## Prompt
According to the page extract on the Navy's LASR lab, how much rain per hour can fall in the rain forest bay?
[[ Page extract open ]]
The Navy may not be looking to stage death matches in LASR, but the robots, aircraft and amphibious vehicles will be severely tested.
The rain forest bay, for example, can drop as much as 6 inches of rain per hour into an 80-degree environment with 80 percent humidity, InnovationNewsDaily reported. Or robots can try to navigate a desert climate with high winds, rock walls and a sand pit.
LASR is continuing research into unmanned and autonomous systems that the Navy has been doing since 1923, NLR said in a statement. The new lab will help support the military’s growing use of unmanned aerial vehicles, ground robots and other autonomous systems.
The lab, which was officially opened March 16 at NRL in Washington, D.C., features five specific test areas.
- Prototyping High Bay, which is for small autonomous air and ground vehicles and the people who use them, has the world's largest real-time motion-capture volume, allowing scientists to get extremely accurate ground truth of the motion of vehicles and people, as well as allowing closed loop control of systems.
- Littoral High Bay features a 45-foot by 25-foot by 5.5-foot deep pool with a wave generator capable of producing directional waves, and a slope that allows littoral environments to be recreated.
[[ Page extract closed ]]
[[ Provided material open ]]
When CoRuBr6 (space group C2/m) is calculated with r2SCAN+rVV10, the density is 5.143 g/cm³, the average nearest-neighbor distance is 2.421 Å, the a-axis lattice constant is 6.369 Å, the unit-cell parameter b is 10.89 Å, the unit-cell edge length c is 6.378 Å and the conventional unit cell angle β is 111.1 deg.
We ran DFT-PBEsol on HgMoF6 (space group R-3) and found that its density is 4.346 g/cm³, its average nearest-neighbor distance is 2.022 Å, its a-axis lattice constant is 5.756 Å, its unit-cell edge length c is 16.41 Å and its ⟨d⟩ from the Mo site to its 6 NNs is 1.838 Å.
We ran r2SCAN+D3(BJ) on HfNbS4 (space group C2/m) and found that its density is 5.372 g/cm³, its average nearest-neighbor distance is 2.488 Å, its a-axis lattice constant is 13.17 Å, its unit-cell parameter b is 3.474 Å, its unit-cell edge length c is 6.066 Å and its conventional unit cell angle β is 117.1 deg.
When Sr2ZrNbO6 (space group #12) is calculated with DFT-r2SCAN, the density is 5.594 g/cm³, the average nearest-neighbor distance is 2.138 Å, the a-axis lattice constant is 9.948 Å, the unit-cell parameter b is 5.760 Å, the unit-cell edge length c is 5.793 Å and the conventional unit cell angle β is 125.5 deg.
When CoRhAs2 (space group Pmc21) is calculated with DFT-r2SCAN, the density is 9.006 g/cm³, the average nearest-neighbor distance is 2.359 Å, the a-axis lattice constant is 3.511 Å, the unit-cell parameter b is 5.958 Å, the unit-cell edge length c is 5.493 Å and the shortest Rh–X distance (X any atom) is 2.385 Å.
We ran DFT-r2SCAN on IrPd5Si3 (space group I-4m2) and found that its density is 9.855 g/cm³, its average nearest-neighbor distance is 2.433 Å, its a-axis lattice constant is 4.008 Å, its unit-cell edge length c is 16.96 Å and its ⟨d⟩ from the Ir site to its 4 NNs is 2.410 Å.
We ran DFT-r2SCAN on Au12Zn3Cu (space group Im-3m) (+2.4% biaxial strain in the (001) plane) and found that its density is 16.33 g/cm³, its average nearest-neighbor distance is 2.826 Å, its shortest Cu–neighbor distance in the first coordination shell is 2.850 Å, its d_max from Cu to its first coordination shell is 2.886 Å and its perpendicular strain ε⊥ along the (001) normal is -4.023 %.
We ran DFT-r2SCAN on Sc5RhNi4 (space group P4/mmm) and found that its density is 5.894 g/cm³, its average nearest-neighbor distance is 2.735 Å, its a-axis lattice constant is 3.164 Å, its unit-cell edge length c is 15.83 Å and its ⟨d⟩ from the Ni site to its 8 NNs is 2.734 Å.
We ran DFT-PBEsol on Sc4FeZn (space group #123) and found that its density is 4.388 g/cm³, its average nearest-neighbor distance is 2.739 Å, its a-axis lattice constant is 3.163 Å, its unit-cell edge length c is 11.39 Å and its mean first-shell distance at the Sc site is 3.088 Å.
When Rh5Pt (space group #189) is calculated with DFT-r2SCAN (remark: doubtful: two programs disagree under PBEsol), the density is 13.99 g/cm³.
We ran DFT-PBEsol on Ag3Ni (space group P4/mmm) and found that its density is 10.57 g/cm³, its average nearest-neighbor distance is 2.678 Å, its a-axis lattice constant is 2.817 Å, its unit-cell edge length c is 7.571 Å and its ⟨d⟩ from the Ag site to its 12 NNs is 2.799 Å.
We ran DFT-r2SCAN on PdGa (space group #221) and found that its density is 10.03 g/cm³, its average nearest-neighbor distance is 2.665 Å, its a-axis lattice constant is 3.078 Å and its ⟨d⟩ from the Ga site to its 8 NNs is 2.665 Å.
We ran rev-vdW-DF2 on HfWSnS6 (space group #8) and found that its density is 5.802 g/cm³, its average nearest-neighbor distance is 2.461 Å, its a-axis lattice constant is 13.03 Å, its unit-cell parameter b is 3.506 Å, its unit-cell edge length c is 8.672 Å and its conventional unit cell angle β is 103.3 deg.
When BaSi2 (space group P4332) (+1.2% biaxial strain in the (001) plane) is calculated with DFT-HSE06, the density is 4.191 g/cm³, the average nearest-neighbor distance is 2.756 Å, the shortest Ba–neighbor distance in the first coordination shell is 3.366 Å, the d_max from Ba to its first coordination shell is 3.424 Å and the perpendicular strain ε⊥ along the (001) normal is -0.922 %. Experimentally, unstrained BaSi2 (orthorhombic BaSi2 type, Pnma) has a density of 3.68 g/cm³.
We ran DFT-r2SCAN on Ti6NiAl (space group #200) (-0.5% (001) biaxial strain) and found that its density is 4.956 g/cm³, its average nearest-neighbor distance is 2.505 Å, its shortest Al–neighbor distance in the first coordination shell is 2.807 Å, its d_max from Al to its first coordination shell is 2.826 Å and its perpendicular strain ε⊥ along the (001) normal is 0.440 %.
When Ti4MnCo (space group #65) is calculated with DFT-r2SCAN, the density is 5.957 g/cm³, the average nearest-neighbor distance is 2.562 Å, the a-axis lattice constant is 4.228 Å, the unit-cell parameter b is 9.539 Å, the unit-cell edge length c is 4.221 Å and the ⟨d⟩ from the Mn site to its 8 NNs is 2.565 Å.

According to GGA-PBEsol, Mg2CuAl (space group P63/mmc) has a heat of formation of -0.08 eV per atom. According to BEEF-vdW, intermetallic Nb3W3PtAl (space group R3) has a heat of formation of -0.14 eV per atom. At the LDA level, Ba2Sr3Ca (space group Amm2) shows a heat of formation of 0.02 eV per atom. At the PET-OMAD-S (machine-learned potential) level, Zr6ScHfSb4P4 (space group Cm) shows a heat of formation of -1.22 eV per atom. At the r²SCAN+SOC level, intermetallic Pd2Cu2Sn (space group C2/m) (remark: doubtful: it includes the strain energy of another functional's geometry) shows a heat of formation of -0.24 eV per atom. According to r²SCAN+SOC, intermetallic MgIrZn2 (space group I4/mmm) (remark: doubtful: it includes the strain energy of another functional's geometry) has a heat of formation of -0.32 eV per atom. According to MACE-MPA-0 (machine-learned potential), yttrium copper antimonide (YCuSb2) (space group P4/nmm) has a heat of formation of -0.62 eV per atom. According to vdW-DF, Sr2ScBiO6 (space group R-3) (remark: doubtful: it includes the strain energy of another functional's geometry) has a heat of formation of -2.54 eV per atom. At the optB88-vdW level, intermetallic Zr4CuGa (space group P4/mcc) (remark: doubtful: it includes the strain energy of another functional's geometry) shows a heat of formation of -0.26 eV per atom. At the TM level, Ca4Ga2Al (space group R-3m) (remark: doubtful: it includes the strain energy of another functional's geometry) shows a heat of formation of -0.25 eV per atom. According to r²SCAN, scandium aluminum nitride (Sc2AlN) (space group P6_3/mmc) has a heat of formation of -1.26 eV per atom. According to r²SCAN, intermetallic TiIr2In (space group P4/mmm) has a heat of formation of -0.64 eV per atom. According to r²SCAN-L, Ga3Al2InSe5S (space group Cm) (remark: doubtful: it includes the strain energy of another functional's geometry) has a heat of formation of -0.73 eV per atom. At the PET-OMat-S (machine-learned potential) level, intermetallic Rh2Ni3 (space group Immm) shows a heat of formation of 0.04 eV per atom. According to PET-OMat-S (machine-learned potential), calcium iron nickel arsenide (CaFeNiAs2) (space group I-4m2) (remark: not the ground state) has a heat of formation of -0.57 eV per atom. According to optB88-vdW, tantalum zinc gallium carbide (Ta4ZnGaC2) (space group P-6m2) (remark: doubtful: it includes the strain energy of another functional's geometry) has a heat of formation of -0.52 eV per atom. At the LDA level, GeSnO4 (space group I4_1md) (remark: doubtful: it includes the strain energy of another functional's geometry) shows a heat of formation of -1.99 eV per atom. At the HSE06+D3(BJ) level, Pt4ZrS5Se5 (space group Cm) (remark: doubtful: it includes the strain energy of another functional's geometry) shows a heat of formation of -0.70 eV per atom. According to r²SCAN+rVV10, Sr2BaCd3Pb2Te8 (space group C2/m) (remark: doubtful: it includes the strain energy of another functional's geometry) has a heat of formation of -0.97 eV per atom. At the HSE06 level, intermetallic ZrPd5In4 (space group P4/mmm) (remark: doubtful: it includes the strain energy of another functional's geometry) shows a heat of formation of -0.73 eV per atom. According to r²SCAN, CdRbKCl2Br2 (space group Cmcm) has a heat of formation of -1.79 eV per atom. According to r²SCAN, In4MnMgSe5S3 (space group P1) (remark: doubtful: it includes the strain energy of another functional's geometry) has a heat of formation of -0.86 eV per atom. At the SevenNet-0 (machine-learned potential) level, OsGe (space group P213) shows a heat of formation of 0.00 eV per atom. At the HSE06 level, intermetallic Ca5Mg (space group P4/mmm) (remark: doubtful: it includes the strain energy of another functional's geometry) shows a heat of formation of -0.02 eV per atom. At the r²SCAN level, Ge3C2 (space group Imm2) shows a heat of formation of 0.46 eV per atom. When SrSiO3 (C2/c) is measured, the formation enthalpy is -1633.9 kJ/mol (298 K). According to SevenNet-0+D3(BJ) (machine-learned potential), pseudowollastonite-type strontium metasilicate has a heat of formation of -3.13 eV per atom. At the r²SCAN+rVV10 level, SnGeTe2 (space group Cmcm) shows a heat of formation of -0.08 eV per atom. According to BEEF-vdW, intermetallic CaMgLa2 (space group P4mm) (remark: doubtful: it includes the strain energy of another functional's geometry) has a heat of formation of -0.02 eV per atom. According to LDA, nickel aluminum silicide (Ni2AlSi3) (space group C222_1) (remark: doubtful: it includes the strain energy of another functional's geometry) has a heat of formation of -0.53 eV per atom. According to LDA, a 2D slab of CoTeBr (space group Pmmn) (thickness 1 layer) (remark: doubtful: it includes the strain energy of another functional's geometry) has a heat of formation of -0.40 eV per atom. At the LDA level, intermetallic Hf3CdHg2Ga6 (space group C2/m) (remark: doubtful: it includes the strain energy of another functional's geometry) shows a heat of formation of -0.32 eV per atom. At the MACE-MPA-0 (machine-learned potential) level, Hg4Zn4TeSSe6 (space group Pm) shows a heat of formation of -0.41 eV per atom.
[[ Provided material closed ]]
## Answer to the exercise
As much as 6 inches of rain per hour.